A contestant is challenged to do a thing – it may or may not be something they told Fishwick they could do. They earn points if they do it – more for doing it well. A swiftly-drawn and entirely accurate Pikachu earned enthusiastic applause and a full three points.
Later rounds introduced the titular twists*. The player performing the challenge can also earn points beforehand, by convincing other contestants this is a thing they can do – be it by sheer bluff or pure honesty. The ones watching can earn or lose a point by correctly guessing whether the performer can (‘talent’) or can’t (‘grift’) do the thing.
Here, rather than The Saboteur’s ongoing mutual suspicion, the overall stakes are kept low. Each mystery is resolved immediately by the performance, and contestants are left free to enjoy the results and indulge their natural inclinations towards banter or good-natured sledging (it emerges that Harrison has specifically requested to be ‘bullied’).
I suppose a sufficiently competitively-minded contestant could undermine this atmosphere of wholesome entertainment but they would have to work pretty hard.
Grift or talent doesn’t quite cover everything that happens. The show cheerfully allows the intervention of chaos.
Some initial challenges seem to be formulated to be just different enough from a declared talent to make things interesting. McEntee does not have a history in rhythmic gymnastics. Harrison does not know how, specifically, to play My Heart Will Go On on the clarinet but gives it a good shot. I’m left wondering if Lily Catastrophe has said she could draw a different kind of Pokémon.
And, in the last round’s head-to-head contests, audience intervention to extend the flight of Catastrophe’s entirely unfit-for-purpose paper plane – to beat the distance for Harrison’s perhaps ill-chosen design – is cheerfully allowed.

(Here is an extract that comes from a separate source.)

0.7111, 0.6442], ["Ta", 0.9897, 0.6633, 0.9342], ["O", 0.3833, 0.5767, 0.7592], ["O", 0.7245, 0.5614, 0.8589], ["O", 0.161, 0.832, 0.6464], ["N", 0.3943, 0.7436, 0.7004], ["O", 0.8455, 0.171, 0.6456], ["O", 0.1255, 0.4637, 0.7024], ["Ta", 0.9642, 0.4818, 0.8391], ["O", 0.8577, 0.4664, 0.8057], ["O", 0.3267, 0.194, 0.6455], ["O", 0.4514, 0.2907, 0.8283], ["O", 0.3253, 0.8844, 0.7503], ["Ca", 0.6148, 0.3293, 0.8637], ["N", 0.6971, 0.7986, 0.8624], ["Ta", 0.8092, 0.7023, 0.8855], ["O", 0.126, 0.827, 0.9592], ["Ca", 0.3548, 0.93, 0.68], ["O", 0.5415, 0.3503, 0.9095], ["O", 0.001, 0.1736, 0.6912], ["O", 0.6696, 0.8501, 0.648], ["Ca", 0.4731, 0.5931, 0.8722], ["O", 0.9545, 0.9254, 0.7964], ["Ta", 0.1946, 0.1827, 0.6721], ["Ta", 0.6613, 0.4826, 0.9359], ["O", 0.0307, 0.3346, 0.9148], ["O", 0.5129, 0.5122, 0.9589], ["Ca", 0.1997, 0.3593, 0.737], ["O", 0.5087, 0.0497, 0.7937], ["N", 0.0424, 0.7198, 0.7745], ["O", 0.8317, 0.6406, 0.9617], ["O", 0.6883, 0.3217, 0.6435], ["Ca", 0.9153, 0.3203, 0.7766], ["Ta", 0.8025, 0.8084, 0.8232], ["Ta", 0.3094, 0.3302, 0.8337], ["O", 0.1292, 0.1596, 0.8308], ["Ca", 0.1022, 0.6285, 0.7286], ["O", 0.751, 0.6479, 0.8012], ["Ta", 0.6754, 0.1771, 0.666], ["Ta", 0.0127, 0.3582, 0.6732], ["N", 0.0891, 0.4322, 0.8221], ["O", 0.8411, 0.0537, 0.9058], ["O", 0.2692, 0.3084, 0.7868], ["O", 0.7148, 0.8959, 0.8068], ["O", 0.8351, 0.3521, 0.8644], ["O", 0.7014, 0.0284, 0.6898]]}, "structure_after_r2scan": {"lattice_angstrom": [[9.567, 5.524, 0.0], [-9.567, 5.524, 0.0], [0.0, 0.0, 46.23]], "sites_fractional": [["Ga", 0.0012, 0.4986, 0.6073], ["Ga", 0.1658, 0.8314, 0.6053], ["Ga", 0.001, 0.9989, 0.6073], ["Ga", 0.1648, 0.3304, 0.6075], ["Ga", 0.3349, 0.6694, 0.6063], ["Ga", 0.3341, 0.1683, 0.6061], ["Ga", 0.4969, 0.5008, 0.6077], ["Ga", 0.6688, 0.834, 0.6062], ["Ga", 0.503, 0.0003, 0.6048], ["Ga", 0.6697, 0.3338, 0.6055], ["Ga", 0.8298, 0.6653, 0.6127], ["Ga", 0.8365, 0.1662, 0.6049], ["N", 0.1671, 0.6656, 0.5929], ["N", 0.334, 0.0002, 0.5931], ["N", 0.1661, 0.166, 0.5925], ["N", 0.3298, 0.4986, 0.5935], ["N", 0.5033, 0.834, 0.5919], ["N", 0.5022, 0.3367, 0.5936], ["N", 0.6674, 0.6653, 0.5943], ["N", 0.8345, 0.9984, 0.5926], ["N", 0.6698, 0.1666, 0.5915], ["N", 0.8366, 0.505, 0.5945], ["N", 0.9964, 0.8289, 0.5938], ["N", 0.0015, 0.3332, 0.5924], ["Ga", 0.1666, 0.6661, 0.5507], ["Ga", 0.3333, 0.0002, 0.5506], ["Ga", 0.166, 0.1666, 0.5508], ["Ga", 0.3326, 0.4994, 0.5511], ["Ga", 0.5008, 0.8333, 0.5503], ["Ga", 0.5004, 0.3343, 0.551], ["Ga", 0.6677, 0.6663, 0.5517], ["Ga", 0.8336, 0.9996, 0.5506], ["Ga", 0.6674, 0.1668, 0.55], ["Ga", 0.8346, 0.5024, 0.5518], ["Ga", 0.9981, 0.8319, 0.5515], ["Ga", 0.0007, 0.3337, 0.5506], ["N", 0.0, 0.5, 0.5369], ["N", 0.1667, 0.8333, 0.5369], ["N", 0.0, 0.0, 0.5369], ["N", 0.1667, 0.3333, 0.5369], ["N", 0.3333, 0.6667, 0.5369], ["N", 0.3333, 0.1667, 0.5369], ["N", 0.5, 0.5, 0.5369], ["N", 0.6667, 0.8333, 0.5369], ["N", 0.5, 0.0, 0.5369], ["N", 0.6667, 0.3333, 0.5369], ["N", 0.8333, 0.6667, 0.5369], ["N", 0.8333, 0.1667, 0.5369], ["Ga", 0.0, 0.5, 0.4946], ["Ga", 0.1667, 0.8333, 0.4946], ["Ga", 0.0, 0.0, 0.4946], ["Ga", 0.1667, 0.3333, 0.4946], ["Ga", 0.3333, 0.6667, 0.4946], ["Ga", 0.3333, 0.1667, 0.4946], ["Ga", 0.5, 0.5, 0.4946], ["Ga", 0.6667, 0.8333, 0.4946], ["Ga", 0.5, 0.0, 0.4946], ["Ga", 0.6667, 0.3333, 0.4946], ["Ga", 0.8333, 0.6667, 0.4946], ["Ga", 0.8333, 0.1667, 0.4946], ["N", 0.1667, 0.6667, 0.4807], ["N", 0.3333, 1.0, 0.4807], ["N", 0.1667, 0.1667, 0.4807], ["N", 0.3333, 0.5, 0.4807], ["N", 0.5, 0.8333, 0.4807], ["N", 0.5, 0.3333, 0.4807], ["N", 0.6667, 0.6667, 0.4807], ["N", 0.8333, 1.0, 0.4807], ["N", 0.6667, 0.1667, 0.4807], ["N", 0.8333, 0.5, 0.4807], ["N", 0.0, 0.8333, 0.4807], ["N", 1.0, 0.3333, 0.4807], ["Ga", 0.1667, 0.6667, 0.4384], ["Ga", 0.3333, 1.0, 0.4384], ["Ga", 0.1667, 0.1667, 0.4384], ["Ga", 0.3333, 0.5, 0.4384], ["Ga", 0.5, 0.8333, 0.4384], ["Ga", 0.5, 0.3333, 0.4384], ["Ga", 0.6667, 0.6667, 0.4384], ["Ga", 0.8333, 1.0, 0.4384], ["Ga", 0.6667, 0.1667, 0.4384], ["Ga", 0.8333, 0.5, 0.4384], ["Ga", 0.0, 0.8333, 0.4384], ["Ga", 1.0, 0.3333, 0.4384], ["N", 0.0, 0.5, 0.4245], ["N", 0.1667, 0.8333, 0.4245], ["N", 0.0, 0.0, 0.4245], ["N", 0.1667, 0.3333, 0.4245], ["N", 0.3333, 0.6667, 0.4245], ["N", 0.3333, 0.1667, 0.4245], ["N", 0.5, 0.5, 0.4245], ["N", 0.6667, 0.8333, 0.4245], ["N", 0.5, 0.0, 0.4245], ["N", 0.6667, 0.3333, 0.4245], ["N", 0.8333, 0.6667, 0.4245], ["N", 0.8333, 0.1667, 0.4245], ["Ga", 0.0, 0.5, 0.3822], ["Ga", 0.1667, 0.8333, 0.3822], ["Ga", 0.0, 0.0, 0.3822], ["Ga", 0.1667, 0.3333, 0.3822], ["Ga", 0.3333, 0.6667, 0.3822], ["Ga", 0.3333, 0.1667, 0.3822], ["Ga", 0.5, 0.5, 0.3822], ["Ga", 0.6667, 0.8333, 0.3822], ["Ga", 0.5, 0.0, 0.3822], ["Ga", 0.6667, 0.3333, 0.3822], ["Ga", 0.8333, 0.6667, 0.3822], ["Ga", 0.8333, 0.1667, 0.3822], ["N", 0.1667, 0.6667, 0.3683], ["N", 0.3333, 1.0, 0.3683], ["N", 0.1667, 0.1667, 0.3683], ["N", 0.3333, 0.5, 0.3683], ["N", 0.5, 0.8333, 0.3683], ["N", 0.5, 0.3333, 0.3683], ["N", 0.6667, 0.6667, 0.3683], ["N", 0.8333, 1.0, 0.3683], ["N", 0.6667, 0.1667, 0.3683], ["N", 0.8333, 0.5, 0.3683], ["N", 0.0, 0.8333, 0.3683], ["N", 1.0, 0.3333, 0.3683], ["H", 0.3333, 1.0, 0.3463], ["H", 0.1667, 0.1667, 0.3463], ["H", 0.3333, 0.5, 0.3463], ["H", 0.5, 0.8333, 0.3463], ["H", 0.6667, 0.6667, 0.3463], ["H", 0.6667, 0.1667, 0.3463], ["H", 0.8333, 0.5, 0.3463], ["H", 0.0, 0.8333, 0.3463], ["H", 1.0, 0.3333, 0.3463], ["Ga", 0.9992, 0.4999, 0.0003], ["Ga", 0.1633, 0.8338, 0.9999], ["Ga", 0.9997, 0.0036, 0.9987], ["Ga", 0.1668, 0.3349, 0.9986], ["Ga", 0.3317, 0.6671, 0.0006], ["Ga", 0.3311, 0.1652, 0.9948], ["Ga", 0.4989, 0.4996, 0.0], ["Ga", 0.6687, 0.8348, 0.0016], ["Ga", 0.4991, 1.0, 0.0069], ["Ga", 0.6679, 0.3349, 0.9998], ["Ga", 0.8318, 0.6646, 0.002], ["Ga", 0.835, 0.1684, 0.9989], ["N", 0.1659, 0.6695, 0.014], ["N", 0.3313, 0.0003, 0.0131], ["N", 0.1686, 0.1688, 0.0127], ["N", 0.3334, 0.4993, 0.0139], ["N", 0.4997, 0.8338, 0.0149], ["N", 0.4974, 0.3306, 0.0123], ["N", 0.665, 0.665, 0.0145], ["N", 0.834, 0.0016, 0.0141], ["N", 0.6668, 0.1679, 0.0137], ["N", 0.8331, 0.4977, 0.015], ["N", 0.9978, 0.8359, 0.0138], ["N", 0.0022, 0.3359, 0.014], ["Ga", 0.1662, 0.667, 0.056], ["Ga", 0.3311, 0.0006, 0.0562], ["Ga", 0.1673, 0.1674, 0.0549], ["Ga", 0.3328, 0.4988, 0.0559], ["Ga", 0.4998, 0.8319, 0.0572], ["Ga", 0.4987, 0.3323, 0.055], ["Ga", 0.6662, 0.6658, 0.0564], ["Ga", 0.8345, 0.0007, 0.0559], ["Ga", 0.6689, 0.1688, 0.0566], ["Ga", 0.8337, 0.4995, 0.0565], ["Ga", 0.9995, 0.8344, 0.0559], ["Ga", 0.0012, 0.334, 0.0558], ["N", 0.0, 0.5, 0.07], ["N", 0.1667, 0.8333, 0.07], ["N", 0.0, 0.0, 0.07], ["N", 0.1667, 0.3333, 0.07], ["N", 0.3333, 0.6667, 0.07], ["N", 0.3333, 0.1667, 0.07], ["N", 0.5, 0.5, 0.07], ["N", 0.6667, 0.8333, 0.07], ["N", 0.5, 0.0, 0.07], ["N", 0.6667, 0.3333, 0.07], ["N", 0.8333, 0.6667, 0.07], ["N", 0.8333, 0.1667, 0.07], ["Ga", 0.0, 0.5, 0.1124], ["Ga", 0.1667, 0.8333, 0.1124], ["Ga", 0.0, 0.0, 0.1124], ["Ga", 0.1667, 0.3333, 0.1124], ["Ga", 0.3333, 0.6667, 0.1124], ["Ga", 0.3333, 0.1667, 0.1124], ["Ga", 0.5, 0.5, 0.1124], ["Ga", 0.6667, 0.8333, 0.1124], ["Ga", 0.5, 0.0, 0.1124], ["Ga", 0.6667, 0.3333, 0.1124], ["Ga", 0.8333, 0.6667, 0.1124], ["Ga", 0.8333, 0.1667, 0.1124], ["N", 0.1667, 0.6667, 0.1262], ["N", 0.3333, 1.0, 0.1262], ["N", 0.1667, 0.1667, 0.1262], ["N", 0.3333, 0.5, 0.1262], ["N", 0.5, 0.8333, 0.1262], ["N", 0.5, 0.3333, 0.1262], ["N", 0.6667, 0.6667, 0.1262], ["N", 0.8333, 1.0, 0.1262], ["N", 0.6667, 0.1667, 0.1262], ["N", 0.8333, 0.5, 0.1262], ["N", 0.0, 0.8333, 0.1262], ["N", 1.0, 0.3333, 0.1262], ["Ga", 0.1667, 0.6667, 0.1685], ["Ga", 0.3333, 1.0, 0.1685], ["Ga", 0.1667, 0.1667, 0.1685], ["Ga", 0.3333, 0.5, 0.1685], ["Ga", 0.5, 0.8333, 0.1685], ["Ga", 0.5, 0.3333, 0.1685], ["Ga", 0.6667, 0.6667, 0.1685], ["Ga", 0.8333, 1.0, 0.1685], ["Ga", 0.6667, 0.1667, 0.1685], ["Ga", 0.8333, 0.5, 0.1685], ["Ga", 0.0, 0.8333, 0.1685], ["Ga", 1.0, 0.3333, 0.1685], ["N", 0.0, 0.5, 0.1824], ["N", 0.1667, 0.8333, 0.1824], ["N", 0.0, 0.0, 0.1824], ["N", 0.1667, 0.3333, 0.1824], ["N", 0.3333, 0.6667, 0.1824], ["N", 0.3333, 0.1667, 0.1824], ["N", 0.5, 0.5, 0.1824], ["N", 0.6667, 0.8333, 0.1824], ["N", 0.5, 0.0, 0.1824], ["N", 0.6667, 0.3333, 0.1824], ["N", 0.8333, 0.6667, 0.1824], ["N", 0.8333, 0.1667, 0.1824], ["Ga", 0.0, 0.5, 0.2247], ["Ga", 0.1667, 0.8333, 0.2247], ["Ga", 0.0, 0.0, 0.2247], ["Ga", 0.1667, 0.3333, 0.2247], ["Ga", 0.3333, 0.6667, 0.2247], ["Ga", 0.3333, 0.1667, 0.2247], ["Ga", 0.5, 0.5, 0.2247], ["Ga", 0.6667, 0.8333, 0.2247], ["Ga", 0.5, 0.0, 0.2247], ["Ga", 0.6667, 0.3333, 0.2247], ["Ga", 0.8333, 0.6667, 0.2247], ["Ga", 0.8333, 0.1667, 0.2247], ["N", 0.1667, 0.6667, 0.2386], ["N", 0.3333, 1.0, 0.2386], ["N", 0.1667, 0.1667, 0.2386], ["N", 0.3333, 0.5, 0.2386], ["N", 0.5, 0.8333, 0.2386], ["N", 0.5, 0.3333, 0.2386], ["N", 0.6667, 0.6667, 0.2386], ["N", 0.8333, 1.0, 0.2386], ["N", 0.6667, 0.1667, 0.2386], ["N", 0.8333, 0.5, 0.2386], ["N", 0.0, 0.8333, 0.2386], ["N", 1.0, 0.3333, 0.2386], ["H", 0.3333, 1.0, 0.2606], ["H", 0.1667, 0.1667, 0.2606], ["H", 0.3333, 0.5, 0.2606], ["H", 0.5, 0.8333, 0.2606], ["H", 0.6667, 0.6667, 0.2606], ["H", 0.6667, 0.1667, 0.2606], ["H", 0.8333, 0.5, 0.2606], ["H", 0.0, 0.8333, 0.2606], ["H", 1.0, 0.3333, 0.2606], ["Ta", 0.9877, 0.1767, 0.9361], ["Ta", 0.2176, 0.8329, 0.7851], ["O", 0.5613, 0.1579, 0.6958], ["O", 0.8679, 0.8689, 0.6988], ["Ta", 0.5018, 0.6837, 0.9385], ["O", 0.4788, 0.5317, 0.6468], ["O", 0.6462, 0.391, 0.7608], ["O", 0.8744, 0.4418, 0.7434], ["Ta", 0.1606, 0.0047, 0.9309], ["Ta", 0.5031, 0.6872, 0.6668], ["Ta", 0.1398, 0.8227, 0.8632], ["O", 0.1056, 0.6367, 0.8568], ["Ta", 0.6775, 0.2968, 0.7282], ["Ca", 0.3335, 0.3259, 0.9216], ["Ta", 0.2453, 0.519, 0.794], ["N", 0.9571, 0.7858, 0.8563], ["N", 0.6003, 0.6589, 0.7024], ["O", 0.133, 0.6542, 0.9149], ["Ta", 0.8461, 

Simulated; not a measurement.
{"series": "Ions by the loss of Cl from AlF₃₋ₙClₙ, in the gas", "what_changes": "the number of F ligands that Cl replaces, n", "about": "These values are gathered from the members' own records, and the series may have further members that aren't given here. A pair of members is compared in the methods that have both. The methods disagree on it if two put it in opposite orders, each by more than any stated margin, and it's otherwise too close to tell if one is within that margin. Signs are counted likewise. A percentage is null where the mean size is within the margin. Agreement between methods doesn't show that they're right.", "quantities": [{"quantity": "the threshold at 0 K of dissociative attachment, with the electron on what is lost, in eV", "methods_and_checks": ["A threshold is the least energy that an electron has to bring for the parts at rest, with no barrier or resonance calculated, and a negative one means that the step gives out energy. Single points in PySCF, in a triple-zeta basis with diffuse functions (quadruple zeta for CCSD(T)), on ωB97X-D3(BJ) structures, with a shared spin–orbit shift and, unless the value is vertical, zero-point energy. A member may never have been made. Thresholds of attachment aren't checked against measurements."], "members": [{"member": "e⁻ + AlF2Cl → AlF2 + Cl⁻", "ωB97M-V": 1.46, "PBE0-D3(BJ)": 1.32, "r²SCAN-D4": 1.33, "B2GP-PLYP-D3(BJ)": 1.4, "CCSD(T)": 1.47}, {"member": "e⁻ + AlFCl2 → AlFCl + Cl⁻", "ωB97M-V": 1.44, "PBE0-D3(BJ)": 1.31, "r²SCAN-D4": 1.32, "B2GP-PLYP-D3(BJ)": 1.39, "CCSD(T)": 1.46}, {"member": "e⁻ + AlCl3 → AlCl2 + Cl⁻", "ωB97M-V": 1.42, "PBE0-D3(BJ)": 1.29, "r²SCAN-D4": 1.29, "B2GP-PLYP-D3(BJ)": 1.37, "CCSD(T)": 1.44}], "agreement": {"margin": 0.05, "all methods": {"on_each_member's_sign": {"agree": 3, "disagree": 0}, "on_each_pair's_order": {"agree": 0, "disagree": 0, "too_close_to_tell": 3}}, "PBE0-D3(BJ) against ωB97M-V": {"on_each_member's_sign": {"agree": 3, "disagree": 0}, "on_each_pair's_order": {"agree": 0, "disagree": 0, "too_close_to_tell": 3}, "mean_difference": -0.133, "mean_absolute_difference_as_percent_of_the_mean_size": 9.3, "mean_absolute_difference_in_changes_between_members_as_percent_of_their_mean_size": null}, "r²SCAN-D4 against ωB97M-V": {"on_each_member's_sign": {"agree": 3, "disagree": 0}, "on_each_pair's_order": {"agree": 0, "disagree": 0, "too_close_to_tell": 3}, "mean_difference": -0.127, "mean_absolute_difference_as_percent_of_the_mean_size": 8.8, "mean_absolute_difference_in_changes_between_members_as_percent_of_their_mean_size": null}, "B2GP-PLYP-D3(BJ) against ωB97M-V": {"on_each_member's_sign": {"agree": 3, "disagree": 0}, "on_each_pair's_order": {"agree": 0, "disagree": 0, "too_close_to_tell": 3}, "mean_difference": -0.0533, "mean_absolute_difference_as_percent_of_the_mean_size": 3.7, "mean_absolute_difference_in_changes_between_members_as_percent_of_their_mean_size": null}, "CCSD(T) against ωB97M-V": {"on_each_member's_sign": {"agree": 3, "disagree": 0}, "on_each_pair's_order": {"agree": 0, "disagree": 0, "too_close_to_tell": 3}, "mean_difference": 0.0167, "mean_absolute_difference_as_percent_of_the_mean_size": 1.2, "mean_absolute_difference_in_changes_between_members_as_percent_of_their_mean_size": null}}}, {"quantity": "the threshold at 0 K of dissociative ionisation, in eV", "methods_and_checks": ["A threshold is the least energy that an electron has to bring for the parts at rest, with no barrier or resonance calculated, and a negative one means that the step gives out energy. Single points in PySCF, in a triple-zeta basis with diffuse functions (quadruple zeta for CCSD(T)), on ωB97X-D3(BJ) structures, with a shared spin–orbit shift and, unless the value is vertical, zero-point energy. A member may never have been made. The check that follows covers only the members that are marked as within it. On 16 measured thresholds of dissociative ionisation (of halomethanes, three hydrides and three carbonyls), ωB97M-V is off by a mean of 0.25 eV (2.1%), which passes the limit of 3% that was set beforehand, as do its trends."], "members": [{"member": "e⁻ + AlF2Cl → AlF2⁺ + Cl + 2 e⁻", "ωB97M-V": 13.62, "PBE0-D3(BJ)": 13.64, "r²SCAN-D4": 13.7, "B2GP-PLYP-D3(BJ)": 13.58, "CCSD(T)": 13.63}, {"member": "e⁻ + AlFCl2 → AlFCl⁺ + Cl + 2 e⁻", "ωB97M-V": 13.14, "PBE0-D3(BJ)": 13.15, "r²SCAN-D4": 13.23, "B2GP-PLYP-D3(BJ)": 13.1, "CCSD(T)": 13.17}, {"member": "e⁻ + AlCl3 → AlCl2⁺ + Cl + 2 e⁻", "ωB97M-V": 12.74, "PBE0-D3(BJ)": 12.75, "r²SCAN-D4": 12.82, "B2GP-PLYP-D3(BJ)": 12.69, "CCSD(T)": 12.79}], "agreement": {"margin": 0.05, "all methods": {"on_each_member's_sign": {"agree": 3, "disagree": 0}, "on_each_pair's_order": {"agree": 3, "disagree": 0}}, "PBE0-D3(BJ) against ωB97M-V": {"on_each_member's_sign": {"agree": 3, "disagree": 0}, "on_each_pair's_order": {"agree": 3, "disagree": 0}, "mean_difference": 0.0133, "mean_absolute_difference_as_percent_of_the_mean_size": 0.1, "mean_absolute_difference_in_changes_between_members_as_percent_of_their_mean_size": 1.1}, "r²SCAN-D4 against ωB97M-V": {"on_each_member's_sign": {"agree": 3, "disagree": 0}, "on_each_pair's_order": {"agree": 3, "disagree": 0}, "mean_difference": 0.0833, "mean_absolute_difference_as_percent_of_the_mean_size": 0.6, "mean_absolute_difference_in_changes_between_members_as_percent_of_their_mean_size": 1.1}, "B2GP-PLYP-D3(BJ) against ωB97M-V": {"on_each_member's_sign": {"agree": 3, "disagree": 0}, "on_each_pair's_order": {"agree": 3, "disagree": 0}, "mean_difference": -0.0433, "mean_absolute_difference_as_percent_of_the_mean_size": 0.3, "mean_absolute_difference_in_changes_between_members_as_percent_of_their_mean_size": 1.1}, "CCSD(T) against ωB97M-V": {"on_each_member's_sign": {"agree": 3, "disagree": 0}, "on_each_pair's_order": {"agree": 3, "disagree": 0}, "mean_difference": 0.03, "mean_absolute_difference_as_percent_of_the_mean_size": 0.2, "mean_absolute_difference_in_changes_between_members_as_percent_of_their_mean_size": 4.5}}}, {"quantity": "the threshold at 0 K of dissociative attachment, with the electron on what remains, in eV", "methods_and_checks": ["A threshold is the least energy that an electron has to bring for the parts at rest, with no barrier or resonance calculated, and a negative one means that the step gives out energy. Single points in PySCF, in a triple-zeta basis with diffuse functions (quadruple zeta for CCSD(T)), on ωB97X-D3(BJ) structures, with a shared spin–orbit shift and, unless the value is vertical, zero-point energy. A member may never have been made. Thresholds of attachment aren't checked against measurements."], "members": [{"member": "e⁻ + AlF2Cl → AlF2⁻ + Cl", "ωB97M-V": 2.97, "PBE0-D3(BJ)": 2.95, "r²SCAN-D4": 3.13, "B2GP-PLYP-D3(BJ)": 3.03, "CCSD(T)": 3.0}, {"member": "e⁻ + AlFCl2 → AlFCl⁻ + Cl", "ωB97M-V": 2.75, "PBE0-D3(BJ)": 2.74, "r²SCAN-D4": 2.93, "B2GP-PLYP-D3(BJ)": 2.81, "CCSD(T)": 2.78}, {"member": "e⁻ + AlCl3 → AlCl2⁻ + Cl", "ωB97M-V": 2.58, "PBE0-D3(BJ)": 2.58, "r²SCAN-D4": 2.77, "B2GP-PLYP-D3(BJ)": 2.63, "CCSD(T)": 2.62}], "agreement": {"margin": 0.05, "all methods": {"on_each_member's_sign": {"agree": 3, "disagree": 0}, "on_each_pair's_order": {"agree": 3, "disagree": 0}}, "PBE0-D3(BJ) against ωB97M-V": {"on_each_member's_sign": {"agree": 3, "disagree": 0}, "on_each_pair's_order": {"agree": 3, "disagree": 0}, "mean_difference": -0.01, "mean_absolute_difference_as_percent_of_the_mean_size": 0.4, "mean_absolute_difference_in_changes_between_members_as_percent_of_their_mean_size": 5.1}, "r²SCAN-D4 against ωB97M-V": {"on_each_member's_sign": {"agree": 3, "disagree": 0}, "on_each_pair's_order": {"agree": 3, "disagree": 0}, "mean_difference": 0.177, "mean_absolute_difference_as_percent_of_the_mean_size": 6.4, "mean_absolute_difference_in_changes_between_members_as_percent_of_their_mean_size": 7.7}, "B2GP-PLYP-D3(BJ) against ωB97M-V": {"on_each_member's_sign": {"agree": 3, "disagree": 0}, "on_each_pair's_order": {"agree": 3, "disagree": 0}, "mean_difference": 0.0567, "mean_absolute_difference_as_percent_of_the_mean_size": 2.0, "mean_absolute_difference_in_changes_between_members_as_percent_of_their_mean_size": 2.6}, "CCSD(T) against ωB97M-V": {"on_each_member's_sign": {"agree": 3, "disagree": 0}, "on_each_pair's_order": {"agree": 3, "disagree": 0}, "mean_difference": 0.0333, "mean_absolute_difference_as_percent_of_the_mean_size": 1.2, "mean_absolute_difference_in_changes_between_members_as_percent_of_their_mean_size": 2.6}}}]}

Every challenge guarantees a spectacle. It’s just a question of what – the revelation of a barefaced bluff, a hilarious and shameless failure, or a genuinely impressive show of talent. Austin Harrison’s ‘a trick with a deck of cards’ has all the amazed reception a magic trick could hope for. Lily Catastrophe undertakes to identify nine songs from her Apple music catalogue based on one second samples – she only misses out on the full three points for failing to remember one title.
The human ability to convince people you are very good at something you are very bad at is, among other things, currently a significant threat to global security. I don’t know if we could direct all of that energy into late-night comedy shows, but late-night comedy shows are certainly a much more fun place to watch people get out of their depth.
And the presence of so much bluffing heightens the impact when a bold claim, probably unrelated to the contestant’s performance history, turns into a genuine show of talent.
All these people are talented. And they are funny and worth seeing.
*This is an opportunity to mention the moment McEntee won the ‘Make Malcolm laugh’ player-v-player challenge with a boob related in-joke from their Dunedin improv days. In under five seconds, beating Catastrophe’s intensely goofy fifteen.